The crucial role of oxygen substitution in argyrodite solid electrolytes from the bulk to the surface under atmospheric conditions

Abstract

Argyrodite-type sulfide-based solid electrolytes (SEs) have drawn immense interest because of their high ionic conductivity. In contrast, the poor structural and electrochemical stabilities of argyrodite-type SEs have recently emerged as a major issue. Based on the combined method of first principles calculations and electrochemical experiments, here, we present Li₆PO_xS_5−xBr_0.5Cl_0.5 (x = 0, 0.5) SEs and the oxygen (O) substitution mechanism from the surface to the bulk to improve the stability of sulfide-based Li argyrodite SEs, whose surfaces are vulnerable to air exposure. Using first principles calculations, we analyzed the mechanism of the introduction of O substituted for sulfur (S) depending on the different S sites and confirmed the improvement in the stability by calculating the atomic and electronic structures according to the O content for the bulk and the surface models. In particular, we confirmed that variations in the electronic structures of S on the surface and the changed electrochemical environment could facilitate the side reactions, which were suppressed by O introduction. In addition, these designed models were synthesized to verify the calculation results.

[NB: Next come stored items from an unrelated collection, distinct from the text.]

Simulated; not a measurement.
{"series": "Loss of H from MHI2 as a radical, in the gas", "what_changes": "the central atom, M", "about": "These values are gathered from the members' own records, and the series may have further members that aren't given here. A pair of members is compared in the methods that have both. The methods disagree on it if two put it in opposite orders, each by more than any stated margin, and it's otherwise too close to tell if one is within that margin. Signs are counted likewise. A percentage is null where the mean size is within the margin. Agreement between methods doesn't show that they're right.", "quantities": [{"quantity": "the reaction's enthalpy at 298 K, in kJ/mol", "methods_and_checks": ["Single points, in Gaussian bases, on PBE0-D3(BJ) structures, with shared vibrational and spin–orbit terms. CCSD(T) is in a triple-zeta basis, with MP2's correction to quadruple zeta. A member may never have been made. The check that follows covers only the members that are marked as within it. On 36 measured main-group bond enthalpies (nearly all to H, halogens or alkyls, and none of them to Ga or In), ωB97M-V is off by a mean of 10 kJ/mol (3.1%), and passes the marks that were set beforehand."], "members": [{"member": "BHI2", "ωB97M-V": 430.2, "PBE0-D3(BJ)": 406.2, "r²SCAN-D4": 399.8, "ωB97M(2)": 426.6, "CCSD(T)": 421.6}, {"member": "AlHI2", "ωB97M-V": 337.9, "PBE0-D3(BJ)": 313.5, "r²SCAN-D4": 316.7, "ωB97M(2)": 336.0, "CCSD(T)": 336.8}, {"member": "GaHI2", "ωB97M-V": 299.9, "PBE0-D3(BJ)": 285.6, "r²SCAN-D4": 289.0, "ωB97M(2)": 305.1, "CCSD(T)": 306.5}, {"member": "InHI2", "ωB97M-V": 270.3, "PBE0-D3(BJ)": 251.7, "r²SCAN-D4": 253.3, "ωB97M(2)": 269.4, "CCSD(T)": 266.4}, {"member": "NHI2", "ωB97M-V": 364.7, "PBE0-D3(BJ)": 341.8, "r²SCAN-D4": 329.6, "ωB97M(2)": 360.4, "CCSD(T)": 358.6}], "agreement": {"margin": 4.0, "all methods": {"on_each_member's_sign": {"agree": 5, "disagree": 0}, "on_each_pair's_order": {"agree": 10, "disagree": 0}}, "PBE0-D3(BJ) against ωB97M-V": {"on_each_member's_sign": {"agree": 5, "disagree": 0}, "on_each_pair's_order": {"agree": 10, "disagree": 0}, "mean_difference": -20.8, "mean_absolute_difference_as_percent_of_the_mean_size": 6.1, "mean_absolute_difference_in_changes_between_members_as_percent_of_their_mean_size": 6.7}, "r²SCAN-D4 against ωB97M-V": {"on_each_member's_sign": {"agree": 5, "disagree": 0}, "on_each_pair's_order": {"agree": 10, "disagree": 0}, "mean_difference": -22.9, "mean_absolute_difference_as_percent_of_the_mean_size": 6.7, "mean_absolute_difference_in_changes_between_members_as_percent_of_their_mean_size": 16.1}, "ωB97M(2) against ωB97M-V": {"on_each_member's_sign": {"agree": 5, "disagree": 0}, "on_each_pair's_order": {"agree": 10, "disagree": 0}, "mean_difference": -1.1, "mean_absolute_difference_as_percent_of_the_mean_size": 0.9, "mean_absolute_difference_in_changes_between_members_as_percent_of_their_mean_size": 5.6}, "CCSD(T) against ωB97M-V": {"on_each_member's_sign": {"agree": 5, "disagree": 0}, "on_each_pair's_order": {"agree": 10, "disagree": 0}, "mean_difference": -2.62, "mean_absolute_difference_as_percent_of_the_mean_size": 1.5, "mean_absolute_difference_in_changes_between_members_as_percent_of_their_mean_size": 9.2}}}, {"quantity": "the length of the bond that breaks, in Å", "methods_and_checks": ["Relaxed in PBE0-D3(BJ), in the DFT code. On 33 measured gas-phase bond lengths, PBE0-D3(BJ) is off by a mean of 0.009 Å (0.5%), and passes the marks that were set beforehand."], "members": [{"member": "BHI2", "PBE0-D3(BJ)": 1.185}, {"member": "AlHI2", "PBE0-D3(BJ)": 1.568}, {"member": "GaHI2", "PBE0-D3(BJ)": 1.539}, {"member": "InHI2", "PBE0-D3(BJ)": 1.706}, {"member": "NHI2", "PBE0-D3(BJ)": 1.019}]}]}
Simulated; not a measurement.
{"formula": "Zr3Cu4Sn2", "space_group": "P-62m", "property": "Bader charges", "method": {"name": "r²SCAN, with Bader's analysis of the density", "program": "our DFT code", "known_error": "In our tests on over 100 crystals, our DFT code's and VASP's mean charges of an element differed by 0.01 e in the median, and by about 0.3 e at most, in perchlorates, where our DFT code's match a calculation with all the electrons."}, "notes": ["Sites are numbered by element in the order of the structure's list, and are given only where an element's atoms differ by 0.05 e or more.", "A Bader charge is not an oxidation state: in a salt it's usually smaller, and in an alloy it also counts how the atoms share the space.", "Our own script averages the atoms' charges, and gives any maximum of the density on a bond between two like atoms of a non-metal or metalloid to those atoms.", "Electrons between the atoms, as in an electride, count as an atom's unless the density has a maximum there.", "The values leave out spin–orbit coupling."], "values": {"mean_charges_e": {"Zr": 1.42, "Cu": -0.49, "Sn": -1.15}, "charges_of_unlike_sites_e": {"Cu1": -0.71, "Cu2": -0.41}, "mean_basin_volumes_Å3": {"Zr": 15.8, "Cu": 15.4, "Sn": 25.0}}, "structure": {"cell": {"a": 6.593, "c": 4.223}, "sites": [["Zr", "3f", 0.394, 0, 0], ["Cu", "1a", 0, 0, 0], ["Cu", "3g", 0.7763, 0, 0.5], ["Sn", "2d", "1/3", "2/3", 0.5]], "relaxed_in": "r²SCAN", "starting_structure": "a calculated one from the Alexandria database"}, "ground_state": {"method": "r²SCAN", "program": "our DFT code", "energy_above_hull_meV_per_atom": 66, "magnetic_order": "none"}, "run_times": {"this_property": ["Our DFT code, r²SCAN single point with Bader charges (9 atoms, 768 k-points): 35 s on 4 vCPUs (AMD EPYC)."]}}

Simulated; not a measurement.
{"formula": "Sr3Ga8Al3", "space_group": "Immm", "property": "plasma frequency and Fermi velocity", "method": {"name": "r²SCAN", "program": "The DFT code and BoltzTraP2 26.3.1", "known_error": "In our tests on 28 metals, its plasma frequencies missed the measured ones by 13% in the median and were mostly too high, most of all in the magnets Fe and FeSn, at 1.7 and 2.6 times the measured."}, "notes": ["BoltzTraP2 interpolated the bands from 5940 irreducible k-points. The sums over the Fermi surface are at 300 K, without spin–orbit coupling. The plasma frequency is Drude's, unscreened. All electrons are taken to have one mean free path λ, which isn't calculated. Correlations that make electrons heavier are left out."], "structure": {"cell": {"a": 4.405, "b": 9.971, "c": 13.301}, "sites": [["Sr", "2a", 0, 0, 0], ["Sr", "4i", 0, 0, 0.3067], ["Ga", "8l", 0, 0.279, 0.1435], ["Ga", "8l", 0, 0.3667, 0.3401], ["Al", "2d", 0.5, 0, 0.5], ["Al", "4h", 0, 0.2083, 0.5]], "relaxed_in": "r²SCAN", "starting_structure": "a calculated one from the Alexandria database"}, "values": {"plasma_frequency_eV": 4.27, "rms_fermi_velocity_1e5_m_per_s": 6.58, "resistivity_times_mean_free_path_1e-16_ohm_m2": 19.4, "lowest_plasma_frequency_eV": 3.43, "highest_plasma_frequency_eV": 4.85, "resistivity_times_mean_free_path_along_best_axis_1e-16_ohm_m2": 17.0, "resistivity_times_mean_free_path_along_worst_axis_1e-16_ohm_m2": 25.7}, "ground_state": {"method": "r²SCAN", "program": "dft", "energy_above_hull_meV_per_atom": 95, "magnetic_order": "none"}, "notes_on_the_results": {"notes": ["The plasma frequency is 4.85 eV along c, 4.40 along a and 3.43 along b, with a root mean square of 4.27. On their own k-mesh, these sums have 0.34 states per eV and atom at the Fermi level.", "The resistivity times λ is 17.0 × 10⁻¹⁶ Ω m² along c, 17.6 along a and 25.7 along b, with a harmonic mean of 19.4."]}, "run_times": {"this_property": ["r²SCAN single point with band energies, 13 runs (14 atoms, 160 k-points): from 11 s (bands at 54 k-points) to 87 s (bands at 2,236 k-points) on 16 vCPUs (AMD EPYC), summing to 8.6 min.", "BoltzTraP2, band interpolation and Boltzmann transport, 5 runs (14 atoms, 6 bands): from 4 s (54 irreducible k-points) to 39 s (2,236 irreducible k-points) on 4 vCPUs (AMD EPYC), summing to 64 s.", "BoltzTraP2, band interpolation and Boltzmann transport (14 atoms, 6 bands, 5,940 irreducible k-points): 2.1 min on 32 vCPUs (AMD EPYC).", "Together these used 3.5 vCPU-hours."]}}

Electrochemical experiments revealed the structural decomposition and O penetration depending on the depth from the surface to the bulk are suppressed by O introduction. Moreover, introducing O into Li₆PO_0.5S_4.5Br_0.5Cl_0.5 maintained the ionic conductivity sufficiently, and the conductivity retention after air exposure for a day was notably enhanced compared with that of the pristine Li₆PS₅Br_0.5Cl_0.5. These improved structural and electrochemical stabilities achieved by introducing O can enhance the electrochemical performances. This study provides a rational strategy for developing promising oxysulfide-based SEs for all-solid-state batteries.